Oh, wait. Problem not solved. Today, according to the Associated Press, “government statistics put the number of known addicts in China at 1.2 million, including 700,000 heroin users, more than two-thirds of them under the age of 35.” So, you know, that's worked really well.
Now, the UN is getting ready to meet again to determine drug policy for the next decade. The meeting, coordinated by the Commission on Narcotic Drugs, will be held in Vienna from March 11 to 15. The last high level meeting on drug control? 1998, held under the motto "A Drug-Free World -- We Can Do It!"
Um. No. We can't do it. And, really, why would we want to?
Today, the UN Office on Drugs and Crime claims the drug market has “stabilized”, meaning roughly the same proportion of the world’s adult population still take illegal drugs as they did as a decade ago. That's about 200 million people, or about 5% of the world's adult population. (Accurate stats can be hard to come by.) There's no reason to think that the number is any smaller, or any larger than it's ever been.
Anyway, so what? Addiction itself is not the problem. Millions of people around the world are addicted to cigarettes and coffee, but they don't go on killing sprees to get them. With coke, pot, heroin and opium, it's a different story. The drug cartel war in Mexico killed more than 6,000 people last year and looks like it's getting worse. A turf war between drug gangs in Copenhagen is turning one of Europe’s safest cities into a shooting gallery. It's the same story in Afghanistan, in Columbia. Pretty much anywhere you go in the world, somebody is killing someone over drug money. And, of course, in the United States, where we spend some $40 billion a year trying to eliminate the supply of drugs, we arrest about 1.5 million of our citizens each year without having any real, discernible effect on drug violence. This is what the United Nations calls "stabilized"?
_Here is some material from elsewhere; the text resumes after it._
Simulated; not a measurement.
{"formula": "Tl2MnInO6", "space_group": "P1", "property": "altermagnetism and spin splitting", "method": {"name": "r²SCAN", "program": "dft", "known_error": "Its classing of a given order agreed with a second analysis for all 137 antiferromagnets in our tests, so it is as sure as the calculated order and structure."}, "notes": ["These values belong to the calculated collinear order, which may well not be the real one, and another order would have others.", "The values leave out spin–orbit coupling.", "The remaining notes are on the crystal's structure and ground state.", "Without a U, r²SCAN can turn an insulating oxide or halide with moments into a metal.", "r²SCAN can give a metal moments that are too large, or that the real one lacks, and can choose the wrong order."], "caution": "The crystal's structure or ground state is in some doubt; see the notes after the results.", "structure": {"cell": {"a": 5.444, "b": 5.528, "c": 5.618, "alpha": 61.73, "beta": 89.94, "gamma": 62.14}, "sites": [["Tl", "1a", 0, 0, 0], ["Tl", "1a", 0.4896, 0.0051, 0.5056], ["Mn", "1a", 0.2723, 0.4549, 0.8346], ["In", "1a", 0.7673, 0.4604, 0.3237], ["O", "1a", 0.0683, 0.3021, 0.1044], ["O", "1a", 0.1527, 0.31, 0.629], ["O", "1a", 0.392, 0.5464, 0.0928], ["O", "1a", 0.5181, 0.5528, 0.6165], ["O", "1a", 0.6463, 0.9481, 0.128], ["O", "1a", 0.8988, 0.9574, 0.6187]], "relaxed_in": "r²SCAN", "starting_structure": "a calculated one from the Alexandria database"}, "values": {"is_altermagnet": false, "largest_spin_moment_within_a_sphere_μB": 3.22}, "ground_state": {"method": "r²SCAN", "program": "dft", "energy_above_hull_meV_per_atom": 92, "magnetic_order": "antiferromagnetic", "kind_of_order_is_decided_in_this_method": false}, "notes_on_the_results": {"notes": ["In the calculated order, spins are parallel out to 5.44 Å, and opposed in all of the Mn–Mn pairs at 5.53 Å and in all at 5.62 Å. The real crystal's pattern can be another.", "It isn't an altermagnet, since a translation takes one spin's atoms to the other's, which makes the two spins' bands the same at every k-point. None of the orders that were searched is one.", "The remaining notes are on the crystal's structure and ground state.", "The magnetic order is undecided, since the lowest states are too close to rank with confidence."]}}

It's time to admit that War on Drugs is over. Drugs won.
Look, people who produce and supply drugs just want to make a living. People who use drugs want to ease pain, or just have a good time by altering their mood. Neither of these things are inherently evil. Neither will make otherwise law-abiding citizens turn to violent crime. It's the law (a law that says booze and Oxycontin are okay) that makes supplies scare and so, quite naturally, increases demand.
Legalization is not a perfect solution. With drugs cleaner, cheaper and easier to get, some people will use them more. (Then again, some might use them less because the illicit thrill is gone.) But drug abuse is, really, a mental health issue, not a matter for law enforcement. Anyway, we can't let the quest for a perfect solution get in the way of finding a good one. The drug war is a disaster; a well-meant, but misguided morality play that causes infinitely more problems than it solves. This madness must end. Everyone knows the old saying, "When guns are outlawed only outlaws will have guns"? Well, turn it around. When drugs are not outlawed, outlaws will no longer have drugs."